New York, May 28, 2026, 18:07 EDT
Netflix Inc. traded down about 1.2% to $86.36 late Thursday, giving the streaming company a market value near $371 billion. Shares hit a low of $85.60 in the session while most of the market was leaning into risk.
Nasdaq ends at a record, up 0.91%. S&P 500 also set an all-time high after reports of a U.S.-Iran ceasefire extension gave stocks a lift. Traders mostly focused on headlines, not the move’s size.
Netflix stock has missed out as tech rallies, so holders are watching if its ad business, price moves and live push can drive gains from here.
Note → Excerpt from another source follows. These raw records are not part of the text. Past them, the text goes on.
Task: estimate the r2SCAN result for Ti2Ir (No. 63).
Answer: interband ε2 (0.5 eV) 39, interband ε2 (0.75 eV) 42, interband ε2 (1 eV) 40, interband ε2 (1.25 eV) 38, interband ε2 (1.5 eV) 40 and interband ε2 (2 eV) 31

Q: What does r2SCAN give for RuSn (Pm-3m)?
A: The states at the Fermi level per eV per atom of its element (Ru 4d) is 0.25, the states at the Fermi level per eV per atom of its element (Sn 5s) is 0.036 and the states at the Fermi level per eV per atom of its element (Sn 5p) is 0.028.

Q: What does r²SCAN+rVV10 give for GdNHBr (No. 186)?
A: The electron density of states mass is 23 m_e, the effective density of conduction states at 300 K is 2.7e+21 per cm³, the distance to the next conduction band of its spin is 0.00 eV, the hole mass is 2.0 m_e, the hole density of states mass is 2.1 m_e and the effective density of valence states at 300 K is 7.5e+19 per cm³.

Q: What does r2SCAN give for ZrRhAl (P-62m)?
A: The permittivity at 633 nm (ε1) is 6.7 and the permittivity at 633 nm (ε2) is 27.

Q: What does r2SCAN give for KH3P2O6 (P21/c)?
A: The r2SCAN gap without the coupling is 6.42 eV.

Q: What does r²SCAN+U give for Rb2BiCo3F12 (No. 12)?
A: The electron mass (at 19° from the normal to the ab plane) is 5.6 m_e and the electron mass (along b) is 14 m_e.

Q: What does r²SCAN+U give for neptunium tribromide (No. 176)?
A: The calculated band gap is 2.6 eV.

Q: What does r2SCAN give for Cu2Ag5 (No. 139)?
A: The interband ε2 (3 eV) is 3.0 and the interband ε2 (5 eV) is 4.0.

Q: What does r2SCAN give for Zr2Ni2In (No. 65)?
A: The mean Bader charge (Zr) is 1.46 e, the mean Bader charge (Ni) is -1.16 e and the mean Bader charge (In) is -0.60 e.

Task: estimate the r²SCAN+rVV10 result for Ba6PdP2N (No. 14).
Answer: volume 33 Å³/atom

Q: What does r2SCAN give for Sc12HfAl3 (No. 123)?
A: The electrons outside the atoms per formula unit is 0.57.

Task: estimate the r²SCAN+rVV10 result for Ba2Ag3AuBi4 (P-4m2).
Answer: permittivity at 633 nm (ε1) 6.0 and permittivity at 633 nm (ε2) 16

Simulation summary

crystal, space group, case, method, remark, result, measured
Sc₃GaO₆ (scandium gallium oxide), R3, -, SCAN, doubtful: it includes the strain energy of another functional's geometry, heat of formation -3.4 eV atom⁻¹, -
Ti-Co-Hg compound Ti₄CoHg₃, P4/mmm, -, GGA-PBEsol, doubtful: it relaxed to a cell whose proportions differ from the given one's by over 8%, heat of formation -0.2 eV atom⁻¹, -
MgO₃Si post-perovskite, Cmcm, -2% biaxial strain in the (001) plane, HSE06 hybrid DFT, -, computed Eg^dir 7.513 eV; median optical transition energy E_med 16.16 eV; strain energy 11.97 meV atom⁻¹; average in-plane stress (σxx + σyy)/2 (tensile > 0) -11.91 GPa, "unstrained MgO3Si (enstatite, Pbca): band gap = 8.8 eV (300 K, normal-incidence specular reflectance)"
Mg₄S₃SnTe₂, R3m, -, optB88-vdW, doubtful: it includes the strain energy of another functional's geometry, heat of formation -1.1 eV atom⁻¹, -
AlAsIn₃P₃, P3m1, -, PET-MAD-S 1.6+D3(BJ) (machine-learned potential), -, V/N 25 Å³/atom, -
BrCuITl, P3m1, -, r2SCAN meta-GGA, -, electron effective mass m* 0.53 mₑ, -
Mg-Ta-Co compound MgTaCo₂, Fm3̄m, on the lattice of MgZrCo2, r2SCAN+SOC, -, magnetization M 0.3 μ_B/atom, -
Ga₂Hf₂O₇ (gallium hafnium oxide), C2/m, -, GGA-PBEsol, -, electron effective mass m* 0.41 mₑ, -
NaBiHf₂O₆ (sodium bismuth hafnium oxide), C2/m, -, r2SCAN meta-GGA, -, computed bandgap 3.6 eV, -
AgCo4, I4/m, -1.5% biaxial strain in the (001) plane, GGA-PBEsol, -, magnetization M 1.3 μ_B/atom, -
Zr-Rh compound Zr₈Rh, I4/mmm, -, MACE-MPA-0 (machine-learned potential), -, C11 63.54 GPa; C12 129.1 GPa; C13 77.80 GPa; C33 110.0 GPa; C44 32.95 GPa, -
Zr₂CoNiSi₂ (zirconium cobalt nickel silicide), C2/m, +0.75% uniaxial strain along [100], optB86b-vdW, -, "near-Fermi-level density of states (DOS, window half-width ≈ 0.2 eV) 0.621 states/eV per atom", -
Cs2ZnI4, P21/m, on the lattice of Cs2CdI4, TASK, -, computed Eg^dir 4.996 eV, -
C₁₄H₈S₆, P2₁/c, at 2 GPa, PET-OMat-S+D3(BJ) (machine-learned potential), -, V/N 12 Å³/atom, "C14H8S6 (P21/c) at ambient pressure: volume = 13.42 Å³/atom (298 K, diffraction)"
U₂RhC₂ (uranium rhodium carbide), I4/mmm, -, r2SCAN meta-GGA, -, magnetization M 0.5 μ_B/atom, -
In2Ga2AlSb5, C2221, -, r2SCAN meta-GGA, -, a 6.307 angstrom; lattice constant b 31.59 angstrom; c-axis length 6.309 angstrom; calculated density 5.310 g cm⁻³; average nearest-neighbor distance ⟨dNN⟩ 2.704 angstrom; minimum first-shell coordination distance d_min of Al 2.668 angstrom, -
As2Se3S, Cm, -, DFT-LDA, -, computed bandgap 0.6 eV, -
C₄H₆N₂Se₃, P2₁/c, -, HSE06+D3, -, computed bandgap 3.2 eV, -
Cr2Mn3Al, P4/mmm, +0.75% biaxial strain in the (100) plane, MACE-MPA-0 (machine-learned potential), -, V/N 12 Å³/atom, -
Hf₄NiAs (hafnium nickel arsenide), P4/mcc, -, GGA-PBEsol, -, V/N 18 Å³/atom, -
fcc Ni, -, "+1.5% biaxial strain in the (110) plane, other dimensions held", LDA (VWN), -, computed bandgap 0.0 eV, "unstrained Ni (Fm-3m): band gap = 0 eV (a metal, no gap)"
RhNi2Pt2, C2/m, -, MACE-MPA-0 (machine-learned potential), -, heat of formation 0.0 eV atom⁻¹, -
BeGeLiNaSe₄, I4̄, -, r2SCAN meta-GGA, -, electron effective mass m* 0.69 mₑ, -
KLaI₄ (potassium lanthanum iodide), P4/mmm, -, GGA-PBEsol, -, bulk modulus K 20 GPa, -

Paramount pushed further into the streaming wars this week. U.S. antitrust regulators are likely set to greenlight Paramount Skydance’s $110 billion acquisition of Warner Bros. Discovery, Reuters said, citing Semafor. Paramount secured the deal after Netflix exited. Reuters said it was unable to independently confirm the Semafor report.
Netflix’s stock is still shaped by its decision to walk away from that deal. In February, Netflix passed on matching Paramount’s bigger offer, saying it was “no longer financially attractive.” Ben Barringer at Quilter Cheviot said that showed discipline, calling it a “tick in the box.” Dan Coatsworth at AJ Bell said Paramount wouldn’t be able to fight Netflix, Disney and Amazon in the streaming wars without Warner Bros. content. Reuters
Netflix’s figures are holding up, though they’re not straightforward. Netflix reported last month that revenue in the first quarter rose 16% to $12.25 billion. Operating income was up 18% to $4.0 billion. Operating margin came in at 32.3%. The company kept its 2026 revenue outlook at $50.7 billion to $51.7 billion. Ad revenue is still expected to hit $3 billion, which would be twice what it was last year.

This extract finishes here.